▶ [Your task]:
For the material that follows, return exactly the lines from the one with "DFT-PBEsol run on" through the one with "PET-OMAD-S (machine-learned potential)", both ends included.
BEGIN
DFT results

DFT (LDA) run on Po1 Se4 Te1 (P2/m) finished: atomic volume = 26.9 Å^3/atom
SOGGA run on ordered K0.5Na0.5ZnAs (P-3m1) finished: frequency of the lowest Γ-point optical mode (negative values denote imaginary frequencies) = 48.45 1/cm
DFT-HSE06 run on ordered Ga0.2In0.8As0.6P0.4 (R3m), at 2 GPa finished: calculated bandgap = 0.67 eV
r2SCAN+rVV10 run on Ge1 Ni2 Pd1 Pt1 Si1 (P4mm), -0.8% uniaxial strain along [110] finished: average DOS within approximately ±0.2 eV of the Fermi level = 0.164 states/eV per atom, strain energy = 0.637 meV/atom, uniaxial stress σ (positive in tension) = -1.998 GPa
DFT-PBEsol run on TaPt2 (Cmcm), -0.75% uniaxial strain along [100] finished: atomic volume = 15.9 Å^3/atom [measured: unstrained TaPt2 (Cmcm): volume 15.90 Å³/atom (diffraction)]
HSE12s run on C1 Sn1 Sr1 (P4/nmm) finished: atomic volume = 23.2 Å^3/atom
LDA (VWN) run on In2 Ni1 (I4/mcm) (remark: doubtful) finished: average DOS within approximately ±0.2 eV of the Fermi level = 0.435 states/eV per atom
PET-OMAD-S (machine-learned potential) run on bcc molybdenum finished: atomic volume = 15.3 Å^3/atom [measured: volume 15.58 Å³/atom (diffraction)]
DFT-r2SCAN run on In3 Mg1 O1 (Pm-3m) finished: average DOS within approximately ±0.4 eV of the Fermi level = 0.454 states/eV per atom, highest Γ-point phonon frequency of the simulation cell = 235.3 1/cm
MEAM (force field) run on Fe5 Mn3 (R32) finished: bulk elastic modulus = 150 GPa
DFT-HSE06 run on Hf2 In1 Mo1 (P4/mmm) finished: C13 = 93.92 GPa, C33 = 170.0 GPa, C44 = 61.36 GPa, Hill-averaged Poisson ratio = 0.299, longitudinal wave velocity of the polycrystalline aggregate = 4.254 km/s, isotropic aggregate V_S = 2.277 km/s
DFT-HSE06 run on MoRuHg (I4mm) (remark: without LO-TO splitting) finished: ω_max(Γ) = 250 1/cm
END
▶ [Solution for this task]:
DFT-PBEsol run on TaPt2 (Cmcm), -0.75% uniaxial strain along [100] finished: atomic volume = 15.9 Å^3/atom [measured: unstrained TaPt2 (Cmcm): volume 15.90 Å³/atom (diffraction)]
HSE12s run on C1 Sn1 Sr1 (P4/nmm) finished: atomic volume = 23.2 Å^3/atom
LDA (VWN) run on In2 Ni1 (I4/mcm) (remark: doubtful) finished: average DOS within approximately ±0.2 eV of the Fermi level = 0.435 states/eV per atom
PET-OMAD-S (machine-learned potential) run on bcc molybdenum finished: atomic volume = 15.3 Å^3/atom [measured: volume 15.58 Å³/atom (diffraction)]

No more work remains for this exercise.